According to the unaudited financial statements published on Wednesday via the Dhaka Stock Exchange (DSE) website, the insurer’s earnings per share (EPS) nearly halved compared with the same period last year, highlighting mounting operational and financial strain within the business.
Profit performance under pressure
For the first quarter of 2026, the company recorded an EPS of 0.24 taka, down from 0.45 taka in the corresponding period of the previous year. This represents a decline of approximately 46 per cent year-on-year. The company attributed this downturn primarily to increased claim settlement obligations alongside reduced income from its investment portfolio.
Industry observers note that general insurance companies typically rely on two core income streams: underwriting profit from premiums and returns generated from investments. Any disruption in either area can have an immediate impact on profitability, as seen in this case.
Cash flow deterioration
Alongside weaker earnings, United Insurance also experienced a sharp deterioration in operating cash flow. The net operating cash flow per share (NOCFPS) fell to a negative 2.79 taka during the quarter, compared with a positive 0.11 taka in the same period last year. The company linked this reversal to higher payouts for policyholder claims and comparatively lower premium collection during the period.

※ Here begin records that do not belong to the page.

Calculated properties

trigonal ordered Rb0.5K1.5TeO3 (space group P3) by r²SCAN+rVV10 => density 3.82 g/cm³, cohesive energy 3.81 eV/atom
orthorhombic TiMo3B4 (space group Amm2) by r²SCAN => density 7.67 g/cm³, energy above competing phases 5 meV/atom, cohesive energy 6.48 eV/atom, states at Fermi level 0.45 per eV per atom
orthorhombic Pr7P5Te (space group Cmcm) by r²SCAN => density 5.69 g/cm³, energy above competing phases 9 meV/atom, states at Fermi level 0.37 per eV per atom
monoclinic Sr23BeHf4O32 (space group Cm) by r²SCAN0 => density 5.27 g/cm³, energy above competing phases 56 meV/atom
orthorhombic Co2N (space group Pnnm) by r²SCAN => density 7.97 g/cm³, energy above competing phases 197 meV/atom, cohesive energy 4.56 eV/atom, states at Fermi level 0.30 per eV per atom; vs experimental value: density 7.66 g/cm³ (X-ray density)
monoclinic AgAlP2S6 (space group C2) by r²SCAN+D4 => density 3.17 g/cm³, energy above competing phases -14 meV/atom
Sc2Pd (space group Fd-3m) by r²SCAN+rVV10 => density 5.47 g/cm³, energy above competing phases -51 meV/atom, cohesive energy 4.95 eV/atom, states at Fermi level 0.72 per eV per atom
YNi3Sn2 (space group P-62m) by r²SCAN => density 8.05 g/cm³, energy above competing phases 8 meV/atom, cohesive energy 4.51 eV/atom, states at Fermi level 0.61 per eV per atom
tetragonal ordered Mg0.5Cd0.5SiSb2 (space group I-4) by r²SCAN => density 4.67 g/cm³, energy above competing phases 78 meV/atom, cohesive energy 2.84 eV/atom
orthorhombic CdGaSbTe (space group I212121) by r²SCAN+rVV10 => density 5.69 g/cm³, energy above competing phases 77 meV/atom, cohesive energy 2.70 eV/atom
rhombohedral TaBe3 (space group R-3m) by r²SCAN => density 8.32 g/cm³, energy above competing phases -47 meV/atom, cohesive energy 5.10 eV/atom, states at Fermi level 0.25 per eV per atom; vs experimental value: density 8.345 g/cm³ (X-ray density)
rock-salt CaO (space group Fm-3m) by r²SCAN => density 3.38 g/cm³, energy above competing phases -965 meV/atom, cohesive energy 5.68 eV/atom; vs experimental value: density 3.35 g/cm³ (theoretical density), cohesive energy 5.46 eV per atom (atomization enthalpy at 298 K, from measured heats, thermochemical cycle)
monoclinic Ba8In6O17 (space group C2/m) by r²SCAN => density 6.22 g/cm³, energy above competing phases 80 meV/atom, cohesive energy 4.85 eV/atom
monoclinic Na3Ti2Si2O8(PO4) (space group Cc) by r²SCAN+rVV10 => density 3.08 g/cm³, energy above competing phases 32 meV/atom, cohesive energy 5.91 eV/atom
tetragonal TiBi (space group P4/nmm) by r²SCAN+rVV10 => density 8.80 g/cm³, energy above competing phases 38 meV/atom, cohesive energy 3.96 eV/atom, states at Fermi level 0.67 per eV per atom
cubic Ca2Ge (space group Fm-3m) by r²SCAN => density 2.75 g/cm³, energy above competing phases -75 meV/atom, cohesive energy 3.41 eV/atom
monoclinic Pb15CuS48 (space group Cm) by r²SCAN+rVV10 => density 4.75 g/cm³, energy above competing phases 91 meV/atom, cohesive energy 3.33 eV/atom
KCu7P8N16 (space group I-4), no spin by B3LYP => density 4.81 g/cm³
rhombohedral In6Se3S2 (space group R-3m) by r²SCAN+rVV10 => density 5.94 g/cm³, energy above competing phases 82 meV/atom, cohesive energy 3.27 eV/atom, states at Fermi level 0.19 per eV per atom
hexagonal Lu6TaBi2 (space group P-62m) by r²SCAN => density 11.08 g/cm³, energy above competing phases 7 meV/atom, cohesive energy 4.68 eV/atom, states at Fermi level 0.51 per eV per atom
orthorhombic LaNi5Si2 (space group Immm) by r²SCAN => density 7.32 g/cm³, energy above competing phases 59 meV/atom, cohesive energy 5.08 eV/atom, states at Fermi level 0.51 per eV per atom
triclinic AsTeSe2 (space group P1) by r²SCAN+rVV10 => density 4.70 g/cm³, energy above competing phases 67 meV/atom, cohesive energy 2.77 eV/atom
tetragonal Ag2CdSiS4 (space group I-4) by r²SCAN+rVV10 => density 4.57 g/cm³, energy above competing phases -4 meV/atom, cohesive energy 3.66 eV/atom
monoclinic Sn4SeBr6 (space group Cm) by r²SCAN+rVV10 => density 5.15 g/cm³, energy above competing phases 34 meV/atom, cohesive energy 3.05 eV/atom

Despite these setbacks in earnings and cash flow, the company’s net asset value per share (NAVPS) showed a modest improvement, indicating a relatively stronger balance sheet position.
Key financial indicators
| Financial Indicator |
Jan–Mar 2026 |
Jan–Mar 2025 |
Change |
| Earnings Per Share (EPS) |
0.24 taka |
0.45 taka |
-46% |
| Net Operating Cash Flow Per Share (NOCFPS) |
-2.79 taka |
0.11 taka |
Significant decline |
| Net Asset Value Per Share (NAVPS) |
32.11 taka (31 Mar 2026) |
31.04 taka (31 Dec 2025) |
+3.4% |
Sector implications
Market analysts suggest that the company’s performance reflects broader volatility in the insurance sector, where profitability is closely tied to claim frequency, claim size, and investment market conditions. Rising claim settlements can quickly erode underwriting margins, particularly if premium growth does not keep pace.
While the increase in net asset value indicates underlying stability, the sharp fall in cash flow and earnings suggests short-term financial pressure. Analysts expect insurers to focus on tightening underwriting standards and improving investment efficiency to stabilise earnings in the coming quarters.
Overall, the results highlight the delicate balance insurance companies must maintain between risk exposure and financial performance in an increasingly challenging operating environment.